Chapter 2: Business goals

The guidance supports multiple goals: identifying emissions reduction opportunities, setting and tracking targets, assessing risks, improving productivity, and enhancing market access. Measures like conservation tillage, cover crops, and anaerobic digesters can reduce emissions while offering agronomic benefits such as improved soil health, reduced input costs, and increased yields.

Chapter 3: Principles

Inventories must adhere to the principles of relevance, completeness, consistency, transparency, and accuracy. Due to inherent trade-offs, decisions should reflect business goals—e.g., less accurate but more complete data for initial assessments, and more accurate data for performance tracking.

Chapter 4: Overview of agricultural emission sources

Emissions sources are classified as mechanical (e.g., fuel use, refrigeration) and non-mechanical (e.g., enteric fermentation, manure management, soil amendments). Globally, non-mechanical sources dominate agricultural emissions, with enteric fermentation and soil N₂O as the largest contributors.

Chapter 5: Setting inventory boundaries

Organisational boundaries are defined using operational control, financial control, or equity share approaches. Operational boundaries classify sources into scope 1 (direct), scope 2 (indirect from purchased energy), and scope 3 (all other indirect). Scope 1 and 2 are mandatory; key scope 3 sources may also be reported. Special considerations are made for production contracts, leases, and co-operative structures.

Chapter 6: Tracking GHG fluxes over time

A base period must be established using the earliest verifiable data. Multi-year periods (e.g., 3-year averages) are recommended to reduce the effects of environmental variability. Rolling base periods may be adopted. Base period inventories must be recalculated when significant structural or methodological changes occur.

Chapter 7: Calculating GHG fluxes

GHG flux calculations depend on activity data and the chosen method: emission factors, empirical models, process-based models, or direct measurements. Non-mechanical sources have higher uncertainty. Key sources should be prioritised based on flux magnitude, uncertainty, and relevance. Tools should be selected based on their accuracy, transparency, and regional applicability.

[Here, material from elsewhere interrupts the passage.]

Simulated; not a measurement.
{"formula": "BaLaFeO4", "space_group": "Pnma", "property": "magnetic ordering temperature, exchange couplings and magnons", "method": {"name": "r²SCAN linear response, with a classical Monte Carlo", "program": "The DFT code and UppASD 6.0.2", "known_error": "On insulators it came within a fifth of the measured ordering temperature for 10 of 16 in our first test, but within a quarter for only 3 of 11 in a second, where it gave 0.5 to 5 times the measured one."}, "notes": ["The spins are turned slightly, with all the electrons free to relax, and the energy is mapped on E = −Σ J e·e over pairs of unit vectors, so a positive J favours parallel spins.", "The magnons are from linear spin-wave theory without anisotropy.", "The response is on a k-mesh of 60 points, with 292 empty bands and a smearing of 0.05 eV.", "The response leaves out the U with which the crystal was relaxed.", "The Curie–Weiss temperature is much rougher than an ordering temperature, and can have the wrong sign where couplings compete.", "A coupling's neighbours are the number of such pairs that an atom of its first site has, on average.", "With the same couplings, quantum spins S would have mean-field and Curie–Weiss temperatures (S + 1)/S times as large as these classical ones.", "For Cr, Mn, Fe and Ni, r²SCAN's couplings are about 1.1 to 1.7 times too strong (judging by Alaei et al., arXiv:2504.15764). Classical spins order too low, which partly hides that in the temperature.", "An element's sites are numbered as they come in the structure.", "The remaining notes are on the crystal's structure and ground state.", "In our tests on oxides, the gap in r²SCAN with a U missed measured ones by 0.5 eV on average, and was about as often too wide as too narrow.", "r²SCAN+U can choose the wrong magnetic order, or give one to a crystal that really has none."], "values": {"neel_temperature_K": 93, "mean_field_temperature_K": 300, "curie_weiss_temperature_K": -314, "model_keeps_the_order": true, "magnon_bandwidth_meV": 32, "fastest_magnon_speed_km_per_s": 14, "slowest_magnon_speed_km_per_s": 4.6, "mean_spins_with_what_they_induce_μB": {"Fe": 4.87}, "chief_couplings": [{"pair": "Fe–Fe", "distance_Å": 4.21, "neighbours": 2, "spins": "opposed", "J_meV": -36.4}, {"pair": "Fe–Fe", "distance_Å": 5.04, "neighbours": 2, "spins": "parallel", "J_meV": -0.7}, {"pair": "Fe–Fe", "distance_Å": 5.49, "neighbours": 2, "spins": "opposed", "J_meV": -0.9}, {"pair": "Fe–Fe", "distance_Å": 5.96, "neighbours": 4, "spins": "opposed", "J_meV": -1.2}]}, "measured": ["Measured on BaLaFeO4 (K2NiF4 type, I4/mmm): Néel temperature 341 K."], "structure": {"cell": {"a": 7.045, "b": 5.817, "c": 10.254}, "sites": [["Ba", "4c", 0.1713, 0.25, 0.4216], ["La", "4c", 0.002, 0.25, 0.7927], ["Fe", "4c", 0.1875, 0.25, 0.0744], ["O", "4a", 0, 0, 0], ["O", "4c", 0.3514, 0.25, 0.9303], ["O", "8d", 0.2235, 0.5135, 0.6929]], "relaxed_in": "r²SCAN+U (U = 2.5 eV on Fe)", "starting_structure": "a guess, made by putting other elements into another crystal's structure, and relaxing or resizing it with learned potentials"}, "ground_state": {"method": "r²SCAN+U", "program": "dft", "energy_above_hull_meV_per_atom": 2, "magnetic_order": "antiferromagnetic"}, "notes_on_the_results": {"notes": ["In this calculation it is an insulator. The moments on O2 (0.22 μB) and O3 (0.15 μB) count as induced, and not as spins.", "All of one atom's couplings add up to: Fe +77.5 meV. In such a sum each counts as positive where it favours this order. The model fades them out between 7 and 14 Å, and each sum is of the faded ones, though the chief couplings are given whole. In the model, parallel spins lie 79 meV per spin above this order, with the structure held.", "In the model this order is stable against every small turn, so no spiral, canting or other order lies lower.", "The remaining notes are on the crystal's structure and ground state.", "The crystal's relaxation began in space group P2_12_12_1 with 28 atoms in the primitive cell, and ended within 0.03 Å of the higher symmetry of space group Pnma."]}, "run_times": {"this_property": ["r²SCAN single point (28 atoms, 36 k-points, spin-polarised, light settings): 15 s on 16 vCPUs (AMD EPYC).", "r²SCAN single point with exchange couplings (28 atoms, 60 k-points, spin-polarised): 14 min on 16 vCPUs (AMD EPYC).", "UppASD, classical Heisenberg Monte Carlo temperature scan with the model's ground state and spin waves (4 spins and 232 couplings per cell, supercells of some thousands of spins): 32 s on 16 vCPUs (AMD EPYC).", "Together these used 3.9 vCPU-hours."]}}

Chapter 8: Accounting for carbon stocks

CO₂ fluxes from soil, woody biomass, and dead organic matter should be reported outside scopes in a ‘Biogenic Carbon’ category, unless due to LUC, in which case they are reported in scope 1. Fluxes may be amortised using a linear fixed-rate approach over time (typically 20 years). Historical LUC within the amortisation period should be included.

Chapter 9: Reporting GHG data

Required disclosures include base period rationale, emissions by scope and gas, and methodologies used. Best practice includes disaggregating emissions, reporting IPCC tier levels, and detailing amortisation methods and proxy assumptions. Scope 3 and avoided emissions are optional but encouraged where material. Emissions benefits from renewable energy sold off-site must not be netted against inventory totals.

Appendices

The appendices include performance metrics (e.g., per hectare, per product unit), amortisation case studies, and a detailed list of calculation tools, with coverage, geographic focus, and methodology noted. Allocation methods for multi-output farms are discussed, favouring physical or economic bases depending on context.